Rebecca Hubbell says
Hi Mary, I used a small star tip similar to the one you see in this set that’s in the middle row and second from the left: https://amzn.to/2MsB55R
SANDI says
MAKE SURE BKING POWDER POUR INTO A BOWL MEASURE FROM THERE AFTER A STIR
Rebecca Hubbell says
Hi Sandi, there’s no baking powder used in this recipe.
Tina says
I know this is old, but I just made these and mine sank too. They were done in the middle, tho. I think the oven temp is too high for these cupcakes. They are very light and moist. I bake a lot of cupcakes and have never had them fall before. Starting with a lower oven temp and mixing by hand might help with falling cupcakes. They were very light and moist and good tasting, though. I would have started with a lower temp to begin with, but I always try recipes as written first before trying to change them. I like the idea of these, but will probably use my usual from-scratch chocolate cupcake recipe with this concept if I make again.
Jay says
Hi! I was wondering if adding the mini choc chips and reeses pieces to the cake batter melts them during the baking process? I’m always nervous of something “hard” being inside when you’re not expecting it. Making these tonight for a dear gf!
Rebecca says
It doesn’t melt the chocolate chips in a way that makes them gooey, but it does soften them up so it won’t be like hard bits in the cake. The reese’s pieces are the same texture as straight out of the package since they are put inside the cupcakes after baking.
Mrs Major Hoff says
No words. No words to describe all the fabulous-ness of this post. I must.have.this.now
Lisa at Mabey She Made It says
These look divine!
laura londergan says
dude! these look AMAZING! And your pics are amazng – awesome shots – some of the best I’ve seen you do! Love it!
Rebecca says
Thanks, Laura! I love these shots too… if only that were scratch and sniff/eat!
Jillene@inkhappi says
That recipe looks divine and omg I am dyin’ over how cute they turned out. That frosted Recees cup! 🙂
Steph @ Crafting in the Rain says
That double decker is the cutest! And I’ll bet they’re divine!
Rebecca says
Thanks, Steph! They’re one of my most requested recipes!
Angela says
The picture caught my eye because they look perfect! Just thinking I’m going to try this but put the Reese’s Pieces in before they bake. I would think the batter would just cover them. Anyone else try this?
fickrj5@gmail.com says
You could definitely try them that way, I’m sure it would be like adding them to cookie dough.
April says
I make a similar recipe, but I like how you used sour cream in yours. They look so delicious.
fickrj5@gmail.com says
The sour cream makes such a difference! You can’t taste it but it makes them extremely moist!
Katie Pierce says
Could these be any more darling?! I don’t think I have ever baked with sour cream before, but it sounds like it would work well here.
fickrj5@gmail.com says
Sour Cream is amazing when it comes to cakes!

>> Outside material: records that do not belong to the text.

DFT results

Within r2SCAN, monoclinic Mg$_{3}$Pd$_{2}$Ga$_{4}$ (space group C2/m) is found to have an unscreened plasma energy of the conduction electrons of 5.85 eV, a minimum unscreened ħω_p over polarizations of 5.29 eV, a lowest plasmon energy ħω_pl of 13.97 eV, a localised surface plasmon Q factor (−ε$_{1}$/ε$_{2}$) for 633 nm light of 0.34, a solar absorptance α$_{s}$ (opaque) of 30 % and a luminous transmittance of a 10 nm thick film of 17 %. Within r2SCAN, tetragonal ScZr$_{4}$Pd$_{5}$ (space group P4/mmm) is found to have a nearest-neighbour Sc–Pd distance of 2.83 Å and a nearest-neighbour Zr–Pd distance of 2.88 Å. cubic TiCoCuZn (space group F$\bar{4}$3m) was studied in r2SCAN, where its lightness in the CIE L*a*b* color space equals 76, its a* coordinate in CIELAB color space equals 1, its CIE b* equals 2 and its C* value in CIELAB color space equals 2. Within r2SCAN, rhombohedral CaNi$_{2}$Sb (space group R$\bar{3}$m) is found to have an E$_{f}$ of -0.4 eV per atom. monoclinic C$_{8}$H$_{7}$KO$_{2}$Se (space group P2$_{1}$/c) was studied in r²SCAN+rVV10, where its EFG V$_{zz}$ (K) equals 1.19 ×10²¹ V/m², its EFG asymmetry parameter η at the K site equals 0.58, its K NQCC (absolute value) equals 1.74 MHz, its K NQR frequency ν$_{NQR}$ (highest line) equals 0.917 MHz, its EFG V$_{zz}$ (Se) equals 41.5 ×10²¹ V/m² and its EFG asymmetry parameter η at the Se site equals 0.70. triclinic Cs$_{3}$InP$_{2}$ (space group P$\bar{1}$) was studied in r²SCAN+rVV10, where its E above hull equals 0.0 meV/atom, its atomisation energy per atom equals 2.56 eV per atom and its density equals 4.25 g/cm3. Within r²SCAN+rVV10, orthorhombic Er$_{5}$Sb$_{3}$ (space group Pnma) is found to have a nearest-neighbour Er–Sb distance of 2.95 Å. Within r²SCAN+rVV10, AgHgUBr₆ (space group #163) is found to have a net magnetic moment μ of 0.0 Bohr magnetons per atom. hexagonal NbMoCo$_{6}$ (space group P$\bar{6}$m2) was studied in r2SCAN, where its 400–700 nm absorption cross section per volume of a sphere in water in the small-particle limit equals 6.2 μm²/μm³ and its 700–1350 nm absorption cross section per volume of a sphere in water in the small-particle limit equals 2.0 μm²/μm³. triclinic C$_{11}$H$_{10}$N$_{2}$O$_{5}$S (space group P$\bar{1}$) was studied in r²SCAN+rVV10 shifted to the HSE06 gap, where its index of refraction at 589 nm for light polarized 36° from the c-axis equals 1.58, its refractive index at 589 nm for light polarized at 26° to b equals 1.77 and its principal refractive index at 589 nm (49° from a) equals 1.80. Within r²SCAN+U, A-site-ordered perovskite SmCu₃Fe₄O₁₂ is found to have a number of electrons in occupied 5d states per Sm atom of 1.2, a band center ε_5d − E$_{VBM}$ of occupied Sm states of -3.17 eV, a number of electrons in occupied 3d states per Cu atom of 9.1, a band center ε_3d − E$_{VBM}$ of occupied Cu states of -3.92 eV, a number of electrons in occupied 3d states per Fe atom of 5.6 and a band center ε_3d − E$_{VBM}$ of occupied Fe states of -5.51 eV. Within r²SCAN with spin–orbit coupling, orthorhombic ZnBeSe$_{2}$ (space group Pmn2$_{1}$) is found to have an electronic band gap at the r2SCAN+SOC level of 2.83 eV. monoclinic Am$_{2}$O$_{2}$At (space group C2/m) was studied in r2SCAN, where its calculated full band gap of the gapped spin channel equals 3.06 eV. triclinic C$_{14}$H$_{15}$NO$_{6}$ (space group P$\bar{1}$) was studied in r²SCAN+rVV10, where its m*$_{h}$ (19° off [011]) equals 25 m_0. Rb6GaAs3 (space group P21/m) was studied in r²SCAN+rVV10, where its number of electrons in occupied 4p states per Rb atom equals 6.0, its band center ε_4p − E$_{VBM}$ of occupied Rb states equals -12.40 eV, its number of electrons in occupied 4s states per Ga atom equals 1.1, its band center ε_4s − E$_{VBM}$ of occupied Ga states equals -6.40 eV, its number of electrons in occupied 4p states per Ga atom equals 2.0 and its number of electrons in occupied 4s states per As atom equals 1.7. Within HSE06, tetragonal Tl$_{2}$VCl$_{5}$F (space group I4mm) is found to have a highest V on-site moment magnitude within atom-centered spheres of 0.76 μB.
Calculated properties

1. (100)-oriented KAg2SbSe4 surface (space group I-42m), film 7.0 angstroms in thickness: hybrid DFT (HSE06) VBM depth below vacuum 5.62 eV
2. (100)-oriented Ag2Zn8Ga surface (space group C2/m), film 6.7 angstroms in thickness: DFT (r2SCAN) surface energy γ 0.94 J m-2
3. AuCuGa2O4 (space group P-6m2), substitutional nickel on the copper site (Ni_Cu), substitution level 1/4: LDA+U total spin moment m_s of the cell 1.003 μB, largest on-site spin moment 0.845 μB
4. (100)-oriented HfCo2Al5 surface (space group I4/mmm), film 9.8 angstroms in thickness: DFT (r2SCAN) E_vac − E_F 4.51 eV
5. NaLi3N12 (space group C2/m): DFT (r2SCAN) electron effective mass 1.25 m_e
6. MnAl (space group P4/mmm), substitutional bismuth on the manganese site (Bi_Mn), x_Bi = 25%: HISS D(E) averaged from about 0.4 eV below to about 0.4 eV above E_F 0.361 states/eV per atom, spin polarisation near the Fermi level -22.27 %, total spin moment m_s of the cell 11.63 μB, largest on-site spin moment 4.148 μB
7. (010)-oriented Bi2S2Se surface (space group Immm), film 13.8 angstroms in thickness: rev-vdW-DF2 VBM depth below vacuum 5.47 eV
8. NaAsS2 (space group Cc), substitutional phosphorus on the sulfur site (P_S) (4-fold site), substitution level 1/16: DFT (PBEsol) total spin moment m_s of the cell 1 μB, largest on-site spin moment 0.209 μB
9. Ta9Pd25Si2 (space group C2), two widely spaced dopants: hybrid DFT (HSE06) D(E) averaged from about 0.4 eV below to about 0.4 eV above E_F 0.384 states/eV per atom
10. (110)-oriented Co2Pt3Cu surface (space group P4/mmm), film 7.6 angstroms in thickness: DFT (PBEsol) average distance from each atom to its closest neighbor 2.543 Å, z_max − z_min of the slab's atomic positions 5.707 Å, separation of the closest pair of atoms 2.509 Å
11. inverse Heusler Mn2CoGa (space group F-43m), Fe substituting for Mn (next to 4 Co and 4 Mn), 1 in 16: PBEsol+DMFT largest screened d-shell local moment in the paramagnetic phase 2.596 μB, max. d-shell μ_inst 2.991 μB
12. CrAlF6 (space group P-31c), substitutional zinc on the aluminum site (Zn_Al), substitution level 1/6: DFT (PBEsol) total spin moment m_s of the cell 17 μB, largest on-site spin moment 2.321 μB
13. CoAuCu4Sn6 (space group P-3m1), (10-10) surface, 3.5 Å film: MACE-MPA-0 (machine-learned potential) surface energy γ 0.61 J m-2
14. HfTi4C5 (space group I4/m): MACE-MPA-0 (machine-learned potential) ΔE_f -0.87 eV atom⁻¹
15. (001)-oriented Mg4CuGa surface (space group C2/c), film 9.5 angstroms in thickness: SG4 E_vac − E_F 3.61 eV
16. Hf2NbAg (space group P4/mmm), neutral niobium vacancy (V_Nb), relative to the pure elements, supercell of 32 atoms: MACE-MPA-0 (machine-learned potential) defect formation enthalpy ΔH_f 1.86 eV
17. Zr2IrP (space group P2_1/m): PET-OMAD-S (machine-learned potential) average volume per atom 17.6 Å^3/atom
18. Pt4S2Se3Te3 (space group Pm), neutral selenium vacancy (V_Se) (site 1 of 3), periodic cell with 24 atoms: DFT (PBEsol) D(E) averaged from about 0.4 eV below to about 0.4 eV above E_F 0.327 states/eV per atom
19. CrPd5Au6 (space group Immm): PET-OMat-S (machine-learned potential) (remark: not the ground state) min. optical phonon freq. at Γ (imag. as negative) 64.23 1/cm
20. (10-10)-oriented Au2AgZn surface (space group R-3m), film 8.4 angstroms in thickness: DFT (PBEsol) (remark: doubtful: the cells may differ in a second way, such as a distortion that only some of them made, so their differences needn't come from the stated change) surface energy γ 1.04 J m-2
21. Ta (space group P6_3/mmc), substitutional zirconium dopant (Zr_Ta) (16-fold site), substitution level 1/36: DFT (PBEsol) substitution energy -0.02 eV
22. (10-10)-oriented CaIrSn surface (space group P-62m), film 18.6 angstroms in thickness: DFT (r2SCAN) calculated energy band gap 0.00 eV
23. SbP (space group R3m), 2D sheet, 5-layer-thick film: PBEsol+D3(BJ) energy of cleavage 1.46 J m-2
24. Sc3CP (space group Cmcm), (110) surface, 6.6 Å film: PET-OMAD-S (machine-learned potential) surface energy γ 1.71 J m-2
25. CsRbNa2Se2 (space group P4mm), substitutional lead on the sodium site (Pb_Na), substitution level 1/8: DFT (r2SCAN) cell parameter a 4.926 Å, c 8.270 Å, average distance from the dopant site to its 4 nearest neighbors 3.169 Å, volume change per atom 2.873 %
26. (001)-oriented Ta2Ti3C5 surface (space group Immm), film 7.7 angstroms in thickness: DFT (PBEsol) D(E) averaged from about 0.2 eV below to about 0.2 eV above E_F 0.352 states/eV per atom
27. (010)-oriented Ag5Al surface (space group Cmmm), film 12.1 angstroms in thickness: r2SCAN+D4 surface energy γ 1.26 J m-2
28. (110)-oriented Ti3FeN surface (space group Cmcm), film 5.7 angstroms in thickness: hybrid DFT (HSE06) D(E) averaged from about 0.2 eV below to about 0.2 eV above E_F 0.356 states/eV per atom
29. MoRu4Ni3 (space group Pmm2): r2SCAN+rVV10 average volume per atom 12.6 Å^3/atom
30. Mg5Sc3 (space group Cmmm), substitutional lutetium on the scandium site (Lu_Sc) (14-fold site), substitution level 1/12: TPSS (remark: doubtful: it includes the strain energy of another functional's geometry) substitution energy -0.21 eV
31. Na2LaYTe3S (space group Pm): PET-OMat-S (machine-learned potential) bulk modulus K 24 GPa
32. Au2In (space group I4/mcm): GAM D(E) averaged from about 0.2 eV below to about 0.2 eV above E_F 0.275 states/eV per atom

You don’t taste it but it makes them so moist!
Debi @ Life Currents says
So adorable! I love that you put frosting on the pnut butter cup! Yum!
Jamie H says
I love the combination of peanut butter and chocolate– SO delicious!
Danita @ O Taste and See says
Those are beautiful! Great pictures, too. Thanks for sharing and Happy Birthday to your mom
Pure Grace Farms says
You have a beautiful way with pictures. Lovely!
Christine @ One TIPsy Chick says
These cupcakes look amazing and I love the mini peanut butter cup on top!
Jenna @ A Savory Feast says
Oh my goodness, the “mini cupcake” on top is so cute! I love peanut butter and chocolate together, so these are a must make!
fickrj5@gmail.com says
I know, isn’t it adorable! My husband told me I was ridiculous but I couldn’t get over the cuteness!